◆ TASK STATEMENT: Whenever a line in the entries below contains the string "ESPRESSO", copy that line.

◆ DATA PROVIDED:
Relaxed structures: BeS

Biaxial strain was applied to BeS in the (11-20) plane. Positive strain is tensile. The atoms and the rest of the lattice relaxed, so that the only stress is the imposed one.

BeS (P63mc), relaxed in SCAN0 (VASP):
{"group": "P6_3mc", "cell": {"a": 3.415, "c": 5.639}, "sites": [["Be", "2b", "1/3", "2/3", 0.0005], ["S", "2b", "1/3", "2/3", 0.3736]]}

BeS (P63mc), -1.5% biaxial strain in the (11-20) plane, relaxed in r2SCAN (VASP):
{"group": "Cmc2_1", "cell": {"a": 3.464, "b": 5.864, "c": 5.581}, "sites": [["Be", "4a", 0, 0.3335, 0.0005], ["S", "4a", 0, 0.331, 0.6254]]}

BeS (P63mc), -1.5% biaxial strain in the (11-20) plane, relaxed in PBEsol (Quantum ESPRESSO):
{"group": "Cmc2_1", "cell": {"a": 3.439, "b": 5.819, "c": 5.539}, "sites": [["Be", "4a", 0, 0.3333, 0.0006], ["S", "4a", 0, 0.3309, 0.6253]]}

BeS (P63mc), -1.5% biaxial strain in the (11-20) plane, relaxed in LDA (GPAW):
{"group": "Cmc2_1", "cell": {"a": 3.416, "b": 5.78, "c": 5.506}, "sites": [["Be", "4a", 0, 0.3332, 0.0005], ["S", "4a", 0, 0.3309, 0.6254]]}

BeS (P63mc), -1.5% biaxial strain in the (11-20) plane, relaxed in SCAN0 (VASP):
{"group": "Cmc2_1", "cell": {"a": 3.441, "b": 5.827, "c": 5.554}, "sites": [["Be", "4a", 0, 0.3331, 0.0001], ["S", "4a", 0, 0.3316, 0.6258]]}

BeS (P63mc), -0.75% biaxial strain in the (11-20) plane, relaxed in r2SCAN (VASP):
{"group": "Cmc2_1", "cell": {"a": 3.45, "b": 5.908, "c": 5.624}, "sites": [["Be", "4a", 0, 0.3334, 0.0002], ["S", "4a", 0, 0.3322, 0.6257]]}

BeS (P63mc), -0.75% biaxial strain in the (11-20) plane, relaxed in PBEsol (Quantum ESPRESSO):
{"group": "Cmc2_1", "cell": {"a": 3.425, "b": 5.864, "c": 5.581}, "sites": [["Be", "4a", 0, 0.3333, 0.0002], ["S", "4a", 0, 0.3322, 0.6257]]}

BeS (P63mc), -0.75% biaxial strain in the (11-20) plane, relaxed in LDA (GPAW):
{"group": "Cmc2_1", "cell": {"a": 3.401, "b": 5.824, "c": 5.548}, "sites": [["Be", "4a", 0, 0.3333, 0.0001], ["S", "4a", 0, 0.3322, 0.6258]]}

BeS (P63mc), -0.75% biaxial strain in the (11-20) plane, relaxed in SCAN0 (VASP):
{"group": "Cmc2_1", "cell": {"a": 3.428, "b": 5.871, "c": 5.596}, "sites": [["Be", "4a", 0, 0.3332, 0.9998], ["S", "4a", 0, 0.3325, 0.6261]]}

BeS (P63mc), +0.75% biaxial strain in the (11-20) plane, relaxed in r2SCAN (VASP):
{"group": "Cmc2_1", "cell": {"a": 3.425, "b": 5.998, "c": 5.709}, "sites": [["Be", "4a", 0, 0.3332, 0.4997], ["S", "4a", 0, 0.3343, 0.1262]]}

BeS (P63mc), +0.75% biaxial strain in the (11-20) plane, relaxed in PBEsol (Quantum ESPRESSO):
{"group": "Cmc2_1", "cell": {"a": 3.399, "b": 5.952, "c": 5.666}, "sites": [["Be", "4a", 0, 0.3333, 0.4996], ["S", "4a", 0, 0.3344, 0.1263]]}

BeS (P63mc), +0.75% biaxial strain in the (11-20) plane, relaxed in LDA (GPAW):
{"group": "Cmc2_1", "cell": {"a": 3.375, "b": 5.912, "c": 5.632}, "sites": [["Be", "4a", 0, 0.3334, 0.4995], ["S", "4a", 0, 0.3343, 0.1264]]}

BeS (P63mc), +0.75% biaxial strain in the (11-20) plane, relaxed in SCAN0 (VASP):
{"group": "Cmc2_1", "cell": {"a": 3.404, "b": 5.96, "c": 5.681}, "sites": [["Be", "4a", 0, 0.3334, 0.4993], ["S", "4a", 0, 0.3341, 0.1266]]}

BeS (P63mc), +1.5% biaxial strain in the (11-20) plane, relaxed in r2SCAN (VASP):
{"group": "Cmc2_1", "cell": {"a": 3.414, "b": 6.042, "c": 5.751}, "sites": [["Be", "4a", 0, 0.3331, 0.4996], ["S", "4a", 0, 0.3352, 0.1263]]}

BeS (P63mc), +1.5% biaxial strain in the (11-20) plane, relaxed in PBEsol (Quantum ESPRESSO):
{"group": "Cmc2_1", "cell": {"a": 3.387, "b": 5.997, "c": 5.708}, "sites": [["Be", "4a", 0, 0.3333, 0.4994], ["S", "4a", 0, 0.3353, 0.1265]]}

BeS (P63mc), +1.5% biaxial strain in the (11-20) plane, relaxed in LDA (GPAW):
{"group": "Cmc2_1", "cell": {"a": 3.364, "b": 5.956, "c": 5.673}, "sites": [["Be", "4a", 0, 0.3334, 0.4993], ["S", "4a", 0, 0.3352, 0.1266]]}

BeS (P63mc), +1.5% biaxial strain in the (11-20) plane, relaxed in SCAN0 (VASP):
{"group": "Cmc2_1", "cell": {"a": 3.393, "b": 6.004, "c": 5.723}, "sites": [["Be", "4a", 0, 0.3334, 0.4991], ["S", "4a", 0, 0.3349, 0.1268]]}

BeS (P63mc), +1.5% biaxial strain in the (11-20) plane, other dimensions held, relaxed in r2SCAN (VASP):
{"group": "Cmc2_1", "cell": {"a": 3.437, "b": 6.042, "c": 5.751}, "sites": [["Be", "4a", 0, 0.3332, 0.4997], ["S", "4a", 0, 0.3346, 0.1262]]}

BeS (P63mc), +1.5% biaxial strain in the (11-20) plane, other dimensions held, relaxed in PBEsol (Quantum ESPRESSO):
{"group": "Cmc2_1", "cell": {"a": 3.411, "b": 5.997, "c": 5.708}, "sites": [["Be", "4a", 0, 0.3333, 0.4996], ["S", "4a", 0, 0.3346, 0.1263]]}

BeS (P63mc), +1.5% biaxial strain in the (11-20) plane, other dimensions held, relaxed in LDA (GPAW):
{"group": "Cmc2_1", "cell": {"a": 3.388, "b": 5.956, "c": 5.673}, "sites": [["Be", "4a", 0, 0.3334, 0.4995], ["S", "4a", 0, 0.3346, 0.1264]]}

BeS (P63mc), +1.5% biaxial strain in the (11-20) plane, other dimensions held, relaxed in SCAN0 (VASP):
{"group": "Cmc2_1", "cell": {"a": 3.415, "b": 6.004, "c": 5.723}, "sites": [["Be", "4a", 0, 0.3333, 0.4993], ["S", "4a", 0, 0.3344, 0.1266]]}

◆ SOLUTION:
BeS (P63mc), -1.5% biaxial strain in the (11-20) plane, relaxed in PBEsol (Quantum ESPRESSO):
BeS (P63mc), -0.75% biaxial strain in the (11-20) plane, relaxed in PBEsol (Quantum ESPRESSO):
BeS (P63mc), +0.75% biaxial strain in the (11-20) plane, relaxed in PBEsol (Quantum ESPRESSO):
BeS (P63mc), +1.5% biaxial strain in the (11-20) plane, relaxed in PBEsol (Quantum ESPRESSO):
BeS (P63mc), +1.5% biaxial strain in the (11-20) plane, other dimensions held, relaxed in PBEsol (Quantum ESPRESSO):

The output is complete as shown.